> [Task objective]: Return the records below character for character.

> [Saved entries]:
##########
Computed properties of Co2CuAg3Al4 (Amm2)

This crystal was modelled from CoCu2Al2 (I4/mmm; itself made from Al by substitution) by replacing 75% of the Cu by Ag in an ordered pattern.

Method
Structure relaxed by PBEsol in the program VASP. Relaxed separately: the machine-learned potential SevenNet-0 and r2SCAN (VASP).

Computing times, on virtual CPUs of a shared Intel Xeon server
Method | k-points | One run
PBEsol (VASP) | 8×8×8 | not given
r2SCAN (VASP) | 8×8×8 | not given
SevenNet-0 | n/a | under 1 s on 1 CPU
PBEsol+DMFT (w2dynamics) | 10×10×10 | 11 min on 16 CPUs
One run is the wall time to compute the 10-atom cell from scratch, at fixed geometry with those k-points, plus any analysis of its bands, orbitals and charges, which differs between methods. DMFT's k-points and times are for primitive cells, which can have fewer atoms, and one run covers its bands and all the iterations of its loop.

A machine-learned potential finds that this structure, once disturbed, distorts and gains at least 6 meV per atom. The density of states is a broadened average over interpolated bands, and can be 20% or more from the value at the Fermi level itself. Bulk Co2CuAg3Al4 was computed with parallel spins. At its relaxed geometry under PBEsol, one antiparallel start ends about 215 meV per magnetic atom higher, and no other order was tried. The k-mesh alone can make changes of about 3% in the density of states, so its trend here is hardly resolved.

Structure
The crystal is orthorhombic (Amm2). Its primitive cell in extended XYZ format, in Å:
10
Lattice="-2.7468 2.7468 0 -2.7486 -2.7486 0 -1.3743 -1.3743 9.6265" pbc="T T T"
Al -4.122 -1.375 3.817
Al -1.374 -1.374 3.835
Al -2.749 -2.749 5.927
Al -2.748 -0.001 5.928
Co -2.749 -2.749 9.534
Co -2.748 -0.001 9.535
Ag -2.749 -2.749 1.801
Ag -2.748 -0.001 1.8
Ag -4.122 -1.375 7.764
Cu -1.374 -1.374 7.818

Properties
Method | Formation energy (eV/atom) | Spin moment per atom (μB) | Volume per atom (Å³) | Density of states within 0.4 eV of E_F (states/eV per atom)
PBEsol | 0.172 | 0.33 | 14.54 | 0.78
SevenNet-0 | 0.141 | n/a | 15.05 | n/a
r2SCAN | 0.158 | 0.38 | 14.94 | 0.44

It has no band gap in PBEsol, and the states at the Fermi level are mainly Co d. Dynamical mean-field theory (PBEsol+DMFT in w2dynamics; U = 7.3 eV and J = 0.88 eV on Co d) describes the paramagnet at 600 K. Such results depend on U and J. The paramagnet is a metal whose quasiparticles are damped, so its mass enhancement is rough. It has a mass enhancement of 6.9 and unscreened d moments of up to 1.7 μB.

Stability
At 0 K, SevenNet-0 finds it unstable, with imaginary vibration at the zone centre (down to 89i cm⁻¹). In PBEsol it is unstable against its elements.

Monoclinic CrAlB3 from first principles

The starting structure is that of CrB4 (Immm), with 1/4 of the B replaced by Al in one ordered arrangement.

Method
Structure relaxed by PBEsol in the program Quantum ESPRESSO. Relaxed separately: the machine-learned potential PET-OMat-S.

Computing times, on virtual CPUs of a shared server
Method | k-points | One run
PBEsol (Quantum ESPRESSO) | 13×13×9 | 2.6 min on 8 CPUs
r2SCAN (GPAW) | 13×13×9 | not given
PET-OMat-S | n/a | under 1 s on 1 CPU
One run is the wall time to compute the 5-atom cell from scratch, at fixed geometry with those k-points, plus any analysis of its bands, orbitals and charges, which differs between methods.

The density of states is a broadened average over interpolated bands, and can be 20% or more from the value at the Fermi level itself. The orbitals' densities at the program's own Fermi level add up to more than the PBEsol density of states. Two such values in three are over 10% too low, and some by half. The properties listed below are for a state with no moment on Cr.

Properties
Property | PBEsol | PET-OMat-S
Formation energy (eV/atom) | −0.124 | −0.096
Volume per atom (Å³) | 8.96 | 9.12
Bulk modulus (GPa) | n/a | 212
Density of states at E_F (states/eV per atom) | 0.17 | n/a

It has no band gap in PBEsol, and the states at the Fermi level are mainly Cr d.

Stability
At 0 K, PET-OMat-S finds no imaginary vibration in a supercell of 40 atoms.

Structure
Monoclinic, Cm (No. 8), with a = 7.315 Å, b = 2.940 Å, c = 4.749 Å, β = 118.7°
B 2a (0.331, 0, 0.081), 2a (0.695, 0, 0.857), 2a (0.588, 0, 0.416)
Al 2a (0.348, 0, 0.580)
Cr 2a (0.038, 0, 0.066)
##########
> [Response to this exercise]:
Computed properties of Co2CuAg3Al4 (Amm2)

This crystal was modelled from CoCu2Al2 (I4/mmm; itself made from Al by substitution) by replacing 75% of the Cu by Ag in an ordered pattern.

Method
Structure relaxed by PBEsol in the program VASP. Relaxed separately: the machine-learned potential SevenNet-0 and r2SCAN (VASP).

Computing times, on virtual CPUs of a shared Intel Xeon server
Method | k-points | One run
PBEsol (VASP) | 8×8×8 | not given
r2SCAN (VASP) | 8×8×8 | not given
SevenNet-0 | n/a | under 1 s on 1 CPU
PBEsol+DMFT (w2dynamics) | 10×10×10 | 11 min on 16 CPUs
One run is the wall time to compute the 10-atom cell from scratch, at fixed geometry with those k-points, plus any analysis of its bands, orbitals and charges, which differs between methods. DMFT's k-points and times are for primitive cells, which can have fewer atoms, and one run covers its bands and all the iterations of its loop.

A machine-learned potential finds that this structure, once disturbed, distorts and gains at least 6 meV per atom. The density of states is a broadened average over interpolated bands, and can be 20% or more from the value at the Fermi level itself. Bulk Co2CuAg3Al4 was computed with parallel spins. At its relaxed geometry under PBEsol, one antiparallel start ends about 215 meV per magnetic atom higher, and no other order was tried. The k-mesh alone can make changes of about 3% in the density of states, so its trend here is hardly resolved.

Structure
The crystal is orthorhombic (Amm2). Its primitive cell in extended XYZ format, in Å:
10
Lattice="-2.7468 2.7468 0 -2.7486 -2.7486 0 -1.3743 -1.3743 9.6265" pbc="T T T"
Al -4.122 -1.375 3.817
Al -1.374 -1.374 3.835
Al -2.749 -2.749 5.927
Al -2.748 -0.001 5.928
Co -2.749 -2.749 9.534
Co -2.748 -0.001 9.535
Ag -2.749 -2.749 1.801
Ag -2.748 -0.001 1.8
Ag -4.122 -1.375 7.764
Cu -1.374 -1.374 7.818

Properties
Method | Formation energy (eV/atom) | Spin moment per atom (μB) | Volume per atom (Å³) | Density of states within 0.4 eV of E_F (states/eV per atom)
PBEsol | 0.172 | 0.33 | 14.54 | 0.78
SevenNet-0 | 0.141 | n/a | 15.05 | n/a
r2SCAN | 0.158 | 0.38 | 14.94 | 0.44

It has no band gap in PBEsol, and the states at the Fermi level are mainly Co d. Dynamical mean-field theory (PBEsol+DMFT in w2dynamics; U = 7.3 eV and J = 0.88 eV on Co d) describes the paramagnet at 600 K. Such results depend on U and J. The paramagnet is a metal whose quasiparticles are damped, so its mass enhancement is rough. It has a mass enhancement of 6.9 and unscreened d moments of up to 1.7 μB.

Stability
At 0 K, SevenNet-0 finds it unstable, with imaginary vibration at the zone centre (down to 89i cm⁻¹). In PBEsol it is unstable against its elements.

Monoclinic CrAlB3 from first principles

The starting structure is that of CrB4 (Immm), with 1/4 of the B replaced by Al in one ordered arrangement.

Method
Structure relaxed by PBEsol in the program Quantum ESPRESSO. Relaxed separately: the machine-learned potential PET-OMat-S.

Computing times, on virtual CPUs of a shared server
Method | k-points | One run
PBEsol (Quantum ESPRESSO) | 13×13×9 | 2.6 min on 8 CPUs
r2SCAN (GPAW) | 13×13×9 | not given
PET-OMat-S | n/a | under 1 s on 1 CPU
One run is the wall time to compute the 5-atom cell from scratch, at fixed geometry with those k-points, plus any analysis of its bands, orbitals and charges, which differs between methods.

The density of states is a broadened average over interpolated bands, and can be 20% or more from the value at the Fermi level itself. The orbitals' densities at the program's own Fermi level add up to more than the PBEsol density of states. Two such values in three are over 10% too low, and some by half. The properties listed below are for a state with no moment on Cr.

Properties
Property | PBEsol | PET-OMat-S
Formation energy (eV/atom) | −0.124 | −0.096
Volume per atom (Å³) | 8.96 | 9.12
Bulk modulus (GPa) | n/a | 212
Density of states at E_F (states/eV per atom) | 0.17 | n/a

It has no band gap in PBEsol, and the states at the Fermi level are mainly Cr d.

Stability
At 0 K, PET-OMat-S finds no imaginary vibration in a supercell of 40 atoms.

Structure
Monoclinic, Cm (No. 8), with a = 7.315 Å, b = 2.940 Å, c = 4.749 Å, β = 118.7°
B 2a (0.331, 0, 0.081), 2a (0.695, 0, 0.857), 2a (0.588, 0, 0.416)
Al 2a (0.348, 0, 0.580)
Cr 2a (0.038, 0, 0.066)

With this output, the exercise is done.